- Aim of the task
From the Astro 25 field trip page, list everything named after the words "rich in" in the sentence about the center of our Milky Way Galaxy.

- Text
Astro 25 - Field Astronomy in the California Mountains: Fall '16

Oct 7-9, 2016

At Giant Sequoia National Monument, CA

Post Trip Photo Page

Astronomical Motivation:
The location for this section of Astro 25 was determined by a special event - the special feature of this semester's Field Astronomy class is a lunar grazing occultation of a 6th magnitude star in the early evening of Saturday night Oct 8. The path of the graze crosses south-central California, angling up across the southern Sierra. We need to be on the precise path track which allows us to see the grazing star disappear and reappear many times behind the dark mountains and valleys on the edge of the cresent moon's dark side. Check it out - what is a lunar graze? The details of the graze are being put together, and posted on the link. Of course, a secondary motivation is to get to a very dark and pristine site far from city lights so we can study the Fall Milky Way skies. In Fall, the constellation of Sagittarrius is best placed in the evening sky, and is home to the center of our Milky Way Galaxy - rich in star formation regions, open star clusters, globular star clusters, and a wide variety of different types of stars in their various stages of evolution.

There is also an occultation of a 10.3 magnitude star on Sunday morning at 5:00 am by the asteroid Quinghai, with the narrow path crossing the Southern Sierra. Odds are small, only 15%, that the path will cross over us, but I might get up for it, depending on my energy level! If so, you're welcome to get up early and watch the festivities. If I record the event, I'll show it to you on video later in the morning as we eat Breakfast

Highlight of our Day Walks
This region of the Southern Sierra is also home to the Giant Sequoias. During the day we'll explore the surrounding vistas and meadows, and tour the Trail of 100 Giants, one of the richest groves of Giant Sequoia, the largest living things in the world, and which only grow in a few select groves in the southern Sierra.







The campground cost was $261, requiring a ~$12 per student camping fee to reimburse the Astronomy Department.

- Listed records

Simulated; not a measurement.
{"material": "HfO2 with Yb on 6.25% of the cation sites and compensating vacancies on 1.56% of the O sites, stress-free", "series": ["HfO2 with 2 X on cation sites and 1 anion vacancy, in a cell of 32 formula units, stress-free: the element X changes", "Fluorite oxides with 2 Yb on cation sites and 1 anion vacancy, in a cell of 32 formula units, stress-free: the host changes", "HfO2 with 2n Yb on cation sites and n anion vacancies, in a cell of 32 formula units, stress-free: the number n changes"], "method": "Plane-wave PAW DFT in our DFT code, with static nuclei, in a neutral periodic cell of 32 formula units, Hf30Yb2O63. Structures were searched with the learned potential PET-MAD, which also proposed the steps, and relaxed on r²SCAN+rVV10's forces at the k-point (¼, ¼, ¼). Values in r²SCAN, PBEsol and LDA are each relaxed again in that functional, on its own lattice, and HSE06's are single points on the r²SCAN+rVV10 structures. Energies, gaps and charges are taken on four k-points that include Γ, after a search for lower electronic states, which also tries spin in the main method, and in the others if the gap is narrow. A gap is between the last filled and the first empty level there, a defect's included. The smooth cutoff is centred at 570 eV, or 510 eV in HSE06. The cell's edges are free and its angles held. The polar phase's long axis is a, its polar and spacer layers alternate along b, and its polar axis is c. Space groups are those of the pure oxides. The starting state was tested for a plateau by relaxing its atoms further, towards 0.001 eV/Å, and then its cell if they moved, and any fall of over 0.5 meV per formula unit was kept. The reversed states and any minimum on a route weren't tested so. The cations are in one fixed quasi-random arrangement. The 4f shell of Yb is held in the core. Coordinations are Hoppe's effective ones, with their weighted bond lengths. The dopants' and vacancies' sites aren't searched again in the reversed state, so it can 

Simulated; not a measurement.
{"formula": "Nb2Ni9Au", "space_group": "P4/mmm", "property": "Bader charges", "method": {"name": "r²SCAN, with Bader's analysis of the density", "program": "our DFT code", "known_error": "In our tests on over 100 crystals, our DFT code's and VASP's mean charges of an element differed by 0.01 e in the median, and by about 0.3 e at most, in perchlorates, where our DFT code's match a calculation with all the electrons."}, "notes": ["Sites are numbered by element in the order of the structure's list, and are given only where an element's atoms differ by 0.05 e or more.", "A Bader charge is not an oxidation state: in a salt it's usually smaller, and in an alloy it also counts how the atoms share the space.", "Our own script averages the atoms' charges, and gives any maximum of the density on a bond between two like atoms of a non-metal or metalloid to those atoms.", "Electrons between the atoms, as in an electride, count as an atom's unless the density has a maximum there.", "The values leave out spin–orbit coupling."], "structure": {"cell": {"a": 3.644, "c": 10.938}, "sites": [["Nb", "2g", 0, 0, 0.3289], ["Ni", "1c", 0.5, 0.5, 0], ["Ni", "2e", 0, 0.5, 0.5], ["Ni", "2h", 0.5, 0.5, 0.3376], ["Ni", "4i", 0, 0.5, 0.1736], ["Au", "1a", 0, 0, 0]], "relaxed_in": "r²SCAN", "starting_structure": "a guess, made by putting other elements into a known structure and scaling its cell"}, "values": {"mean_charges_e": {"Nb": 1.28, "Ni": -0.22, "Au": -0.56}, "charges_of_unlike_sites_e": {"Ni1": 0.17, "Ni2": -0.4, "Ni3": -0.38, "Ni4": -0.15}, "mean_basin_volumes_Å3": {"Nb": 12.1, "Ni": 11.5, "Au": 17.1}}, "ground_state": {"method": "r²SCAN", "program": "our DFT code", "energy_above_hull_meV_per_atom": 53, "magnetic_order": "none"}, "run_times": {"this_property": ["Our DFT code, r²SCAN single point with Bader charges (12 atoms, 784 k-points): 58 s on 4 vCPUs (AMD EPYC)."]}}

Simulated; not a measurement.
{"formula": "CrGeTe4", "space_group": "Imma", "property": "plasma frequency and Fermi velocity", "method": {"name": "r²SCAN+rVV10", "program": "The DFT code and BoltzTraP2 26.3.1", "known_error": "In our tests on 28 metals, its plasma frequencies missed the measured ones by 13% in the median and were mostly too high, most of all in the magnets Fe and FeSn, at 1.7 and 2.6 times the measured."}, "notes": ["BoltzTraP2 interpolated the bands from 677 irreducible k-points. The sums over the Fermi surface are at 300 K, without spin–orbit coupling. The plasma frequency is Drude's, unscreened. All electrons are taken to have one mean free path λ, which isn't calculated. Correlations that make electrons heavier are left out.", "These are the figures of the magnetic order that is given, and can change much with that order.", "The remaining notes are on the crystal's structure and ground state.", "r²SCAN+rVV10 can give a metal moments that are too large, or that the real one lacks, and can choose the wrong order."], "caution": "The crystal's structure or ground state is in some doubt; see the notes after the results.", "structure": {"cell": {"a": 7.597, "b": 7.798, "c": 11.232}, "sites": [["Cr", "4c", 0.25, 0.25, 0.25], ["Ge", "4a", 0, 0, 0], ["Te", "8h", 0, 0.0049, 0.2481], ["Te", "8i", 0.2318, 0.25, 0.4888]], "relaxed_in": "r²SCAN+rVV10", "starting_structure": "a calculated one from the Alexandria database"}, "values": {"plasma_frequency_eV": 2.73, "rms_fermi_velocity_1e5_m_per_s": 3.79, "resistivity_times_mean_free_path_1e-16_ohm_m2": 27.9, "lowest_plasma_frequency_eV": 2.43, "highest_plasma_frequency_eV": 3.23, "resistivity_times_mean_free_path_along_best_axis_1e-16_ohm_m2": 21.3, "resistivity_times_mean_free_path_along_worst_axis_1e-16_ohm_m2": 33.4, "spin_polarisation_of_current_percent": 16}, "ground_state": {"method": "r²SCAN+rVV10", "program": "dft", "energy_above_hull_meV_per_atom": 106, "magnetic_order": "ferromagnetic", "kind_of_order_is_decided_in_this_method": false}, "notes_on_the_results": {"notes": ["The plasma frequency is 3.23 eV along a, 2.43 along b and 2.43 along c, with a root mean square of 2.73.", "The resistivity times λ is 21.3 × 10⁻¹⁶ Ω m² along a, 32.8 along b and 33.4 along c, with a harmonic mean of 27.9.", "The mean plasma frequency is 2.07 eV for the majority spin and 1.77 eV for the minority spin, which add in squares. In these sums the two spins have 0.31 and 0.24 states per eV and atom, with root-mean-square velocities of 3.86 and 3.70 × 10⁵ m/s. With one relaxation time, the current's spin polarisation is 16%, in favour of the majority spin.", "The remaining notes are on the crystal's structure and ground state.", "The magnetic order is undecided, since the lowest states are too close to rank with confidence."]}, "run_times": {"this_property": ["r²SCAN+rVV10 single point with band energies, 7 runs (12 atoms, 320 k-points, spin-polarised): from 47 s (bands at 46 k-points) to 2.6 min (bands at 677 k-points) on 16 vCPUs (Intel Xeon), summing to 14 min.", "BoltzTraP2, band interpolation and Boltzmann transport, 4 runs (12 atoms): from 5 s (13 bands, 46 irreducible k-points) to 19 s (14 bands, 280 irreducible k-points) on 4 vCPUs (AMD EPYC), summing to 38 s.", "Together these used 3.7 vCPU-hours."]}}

--

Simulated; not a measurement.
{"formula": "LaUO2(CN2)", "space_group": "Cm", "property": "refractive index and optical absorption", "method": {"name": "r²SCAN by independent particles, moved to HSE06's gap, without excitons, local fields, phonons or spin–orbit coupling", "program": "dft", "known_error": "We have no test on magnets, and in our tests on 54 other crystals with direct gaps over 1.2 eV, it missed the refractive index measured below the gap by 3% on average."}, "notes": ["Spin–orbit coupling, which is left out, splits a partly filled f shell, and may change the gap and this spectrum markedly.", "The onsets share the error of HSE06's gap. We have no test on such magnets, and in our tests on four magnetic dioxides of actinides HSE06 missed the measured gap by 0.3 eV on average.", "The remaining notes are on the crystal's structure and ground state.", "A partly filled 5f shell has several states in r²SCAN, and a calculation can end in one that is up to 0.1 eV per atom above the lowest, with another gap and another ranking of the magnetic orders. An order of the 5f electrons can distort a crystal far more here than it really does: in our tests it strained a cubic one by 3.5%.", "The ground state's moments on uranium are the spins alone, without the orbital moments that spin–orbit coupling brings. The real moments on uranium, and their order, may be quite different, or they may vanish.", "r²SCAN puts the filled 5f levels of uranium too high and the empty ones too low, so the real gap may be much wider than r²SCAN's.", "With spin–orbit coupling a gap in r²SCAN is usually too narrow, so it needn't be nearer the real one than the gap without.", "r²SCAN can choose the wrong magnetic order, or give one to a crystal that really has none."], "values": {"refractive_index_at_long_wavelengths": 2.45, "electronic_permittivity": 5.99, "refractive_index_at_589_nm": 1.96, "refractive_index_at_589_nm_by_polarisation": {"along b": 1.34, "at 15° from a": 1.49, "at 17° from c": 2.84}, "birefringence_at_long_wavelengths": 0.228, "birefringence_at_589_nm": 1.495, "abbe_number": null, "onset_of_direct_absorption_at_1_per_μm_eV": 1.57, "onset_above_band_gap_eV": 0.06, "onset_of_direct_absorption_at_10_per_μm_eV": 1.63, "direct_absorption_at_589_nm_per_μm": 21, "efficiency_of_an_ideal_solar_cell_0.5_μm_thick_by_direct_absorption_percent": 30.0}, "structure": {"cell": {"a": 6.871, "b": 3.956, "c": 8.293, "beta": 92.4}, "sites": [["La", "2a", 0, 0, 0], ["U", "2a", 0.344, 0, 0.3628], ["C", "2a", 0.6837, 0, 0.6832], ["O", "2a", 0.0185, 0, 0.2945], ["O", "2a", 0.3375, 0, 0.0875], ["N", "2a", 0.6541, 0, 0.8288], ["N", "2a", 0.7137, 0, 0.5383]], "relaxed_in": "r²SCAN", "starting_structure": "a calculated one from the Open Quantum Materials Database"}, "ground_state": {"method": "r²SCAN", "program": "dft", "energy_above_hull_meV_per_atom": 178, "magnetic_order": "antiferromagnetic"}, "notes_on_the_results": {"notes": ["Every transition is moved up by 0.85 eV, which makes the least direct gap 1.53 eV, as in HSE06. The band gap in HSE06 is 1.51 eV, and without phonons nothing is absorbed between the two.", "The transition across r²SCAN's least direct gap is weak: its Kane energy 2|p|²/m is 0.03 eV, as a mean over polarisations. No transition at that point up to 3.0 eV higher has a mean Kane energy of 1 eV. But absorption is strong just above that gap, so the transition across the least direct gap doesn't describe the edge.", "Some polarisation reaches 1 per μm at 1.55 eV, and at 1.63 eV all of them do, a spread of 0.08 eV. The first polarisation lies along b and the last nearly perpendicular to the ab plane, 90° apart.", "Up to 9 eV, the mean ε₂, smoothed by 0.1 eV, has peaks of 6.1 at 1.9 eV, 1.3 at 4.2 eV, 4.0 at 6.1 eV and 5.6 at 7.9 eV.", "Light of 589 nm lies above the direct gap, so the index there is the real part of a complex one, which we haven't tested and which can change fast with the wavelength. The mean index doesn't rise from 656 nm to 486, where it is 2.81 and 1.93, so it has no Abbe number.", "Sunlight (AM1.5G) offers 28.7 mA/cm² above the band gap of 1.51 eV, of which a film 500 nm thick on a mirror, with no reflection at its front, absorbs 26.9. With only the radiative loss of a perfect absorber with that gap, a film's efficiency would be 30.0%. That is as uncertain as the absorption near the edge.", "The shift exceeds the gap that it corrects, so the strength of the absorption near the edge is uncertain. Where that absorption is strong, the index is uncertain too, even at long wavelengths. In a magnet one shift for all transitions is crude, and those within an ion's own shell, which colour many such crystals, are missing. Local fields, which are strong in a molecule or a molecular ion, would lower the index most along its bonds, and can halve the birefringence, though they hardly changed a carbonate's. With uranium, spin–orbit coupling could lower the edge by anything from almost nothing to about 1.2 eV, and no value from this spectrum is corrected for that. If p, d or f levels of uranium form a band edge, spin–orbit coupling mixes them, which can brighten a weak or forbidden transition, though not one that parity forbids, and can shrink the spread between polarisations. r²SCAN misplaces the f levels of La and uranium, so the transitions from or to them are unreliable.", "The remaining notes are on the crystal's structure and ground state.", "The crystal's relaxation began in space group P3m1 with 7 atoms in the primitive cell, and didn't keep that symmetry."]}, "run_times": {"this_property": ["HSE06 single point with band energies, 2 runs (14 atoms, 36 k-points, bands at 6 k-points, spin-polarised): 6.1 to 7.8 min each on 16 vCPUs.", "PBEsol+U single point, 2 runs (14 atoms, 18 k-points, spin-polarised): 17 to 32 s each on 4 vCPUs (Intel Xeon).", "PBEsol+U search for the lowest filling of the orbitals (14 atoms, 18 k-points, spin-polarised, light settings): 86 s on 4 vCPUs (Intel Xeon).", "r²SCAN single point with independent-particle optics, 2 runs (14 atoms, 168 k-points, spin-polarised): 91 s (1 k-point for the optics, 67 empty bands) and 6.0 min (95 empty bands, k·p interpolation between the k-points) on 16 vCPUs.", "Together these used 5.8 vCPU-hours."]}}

- Answer to this exercise
- Star formation regions
- Open star clusters
- Globular star clusters
- A wide variety of different types of stars in their various stages of evolution